After a process of "code punning" and "reassembly" (e.g. patch out the defense code, fix some relocation problems, etc.), one could obtain a new binary whose each unpacked block is initially marked as a s-object
(abbr. for section objects). Then the new binary can be emulated (if I understood correctly) where s-object
(s) will be filled out by unpacked code.
While I might be able to imagine some limits of static analysis applied in the paper (e.g. inaccuracies of backward static slicing, pointer analysis, side effects...), and the implicit hypothesis about the existence of the transition points, I still cannot figure out how the described static unpacker works.
First, the authors say that the backward static slicing is applied since the context of the problem is unstructured binaries (and that is true since malicious codes are unstructured), but
Problem 1: how can the value-set analysis be applied?
since we have no hope to restore abstract locations (used by value-set analysis) in unstructured binaries. For example, in the following unpacking stub of Hybris
Worm:
mov edx, 0x135
mov ebx, 0x401000
mov eax 0x6bf00803
unpack:
sub [ebx], eax
nop
sub eax, 0x15e3c0
add ebx, 0x4
dec ecx
jne unpack
jmp _oep
_oep:
...
I suppose that there would exist no abstract locations, no?

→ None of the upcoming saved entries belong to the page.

compound; space group; functional; result
CdAcSbO; P4/nmm, #129; r2SCAN; "main component Vzz of the EFG tensor at Ac 30.1 ×10²¹ V/m²; ηQ(Ac) 0.00; main component Vzz of the EFG tensor at Cd -2.53 ×10²¹ V/m²; ηQ(Cd) 0.00; main component Vzz of the EFG tensor at Sb 7.86 ×10²¹ V/m²; ηQ(Sb) 0.00"
BaSr(SeO3)2; R-3; r2SCAN; ΔEf -1.96 eV/atom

Task: estimate the optB86b-vdW on r²SCAN geometries result for Pd solute in nickel monoaluminide (Pm3̄m, No. 221) (rich limits set by the pure elements or spontaneous vacancies, ignoring other compounds) (remark: the same calculation in r2SCAN missed its lab check; this route is in doubt).
Answer: activation energy for Ni-vacancy-mediated diffusion at equilibrium under Ni-rich conditions, referenced to the most stable site 3.78 eV, Ni-rich equilibrium activation enthalpy of diffusion via V_Al, with its most stable site as the zero of energy 2.66 eV, Al-rich equilibrium activation enthalpy of diffusion via V_Ni, with its most stable site as the zero of energy 2.43 eV and activation energy for Al-vacancy-mediated diffusion at equilibrium under Al-rich conditions, referenced to the most stable site 5.57 eV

Calculated properties

- pristine Ir(111), C atom (in C2H6Ga; bonded to 3 H and Ga; one of 2 alike) of the adsorbed product of the step GaMe3 → GaMe2* + Me*, coverage 0.98 per nm²: r2SCAN on r2SCAN+rVV10 geometries (remark: the product may have lower forms) ground-state q_Bader(C) -0.41 e, final-state Bader charge of C, including the core-hole charge -1.22 e, gain in QTAIM electron population of the adsorbate due to the core hole (exaggerates the charge transfer) 0.55
- amorphous HfO2 with 6.7 OH per nm², C atom (in C3H9Si; bonded to 3 H and Si; one of 3 alike) of the adsorbed product of the step O-H* + SiMe3(NMe2) → O-SiMe3* + HNMe2, coverage 0.84 per nm²: r2SCAN on r2SCAN+rVV10 geometries (remark: one small patch, and a learned potential made the glass; the product may have lower forms) ground-state q_Bader(C) -0.74 e, final-state Bader charge of C, including the core-hole charge -1.38 e, gain in QTAIM electron population of the adsorbate due to the core hole (exaggerates the charge transfer) 0.09, spread of the C 1s initial-state shifts across like atoms (highest minus lowest) 0.29 eV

Computed values

At the DFT-PBEsol level, Li2GeSSe2 [Imm2] shows an average volume per atom of 21.8 Å³/atom.

At the DFT-HSE06 level, Ca2AuSb [I4/mmm] shows an average volume per atom of 26.6 Å³/atom.

According to SG4, Zr2Ag2GaAl [P-6m2] has an average volume per atom of 18.0 Å³/atom.

At the DFT-r2SCAN level, ZnAl2SnN4 [I-4] shows an average volume per atom of 11.8 Å³/atom.

According to DFT-r2SCAN, ScCuSe2 [C2/m] has an average volume per atom of 20.8 Å³/atom.

At the DFT-HSE06 level, TaNbV3 [Cm] (at 6 GPa) shows an average volume per atom of 14.7 Å³/atom.

According to DFT-r2SCAN, GaAlBSbP2 [C2] has an average volume per atom of 19.6 Å³/atom.

At the DFT-PBEsol level, Sc2GeTe4 [C2/m] shows an average volume per atom of 28.6 Å³/atom.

Second, the authors say that each s-object
contains meta-data (i.e. name, size, ...) about some section, as cited in V.B.3.1
of the paper:
an s-object... contains meta-data about the section it presents... These meta-data are obtained from section table of the binary...
But
Problem 2: how can we be sure that the unpacked code must be fit in a section (whose info can be obtained by parsing the binary header)?
That would be probably true in the case of "pure" UPX
where the unpacked codes are located in the section UPX0
, but this is not true in general (e.g. the case above of Hybris
).
Since there is a step of address translation described in V.B.3.1
which arise from the difference between the normal runtime unpacking process of the binary and the unpacking process of the static unpacker, I assume that the output of this unpacker is a new binary contains only unpacked code and no unpacking stub. But
Problem 3: how can it deal with multiple level packed programs?
For example, the experimental results given in the Figure 5
of the paper has the case of Peed-44
which uses a customized UPX
contains at least 2
unpacking levels: which form should be considered as the "real" unpacked code?
So my question is
Is my understanding about the paper correct? (that should be not) then where did I misunderstand?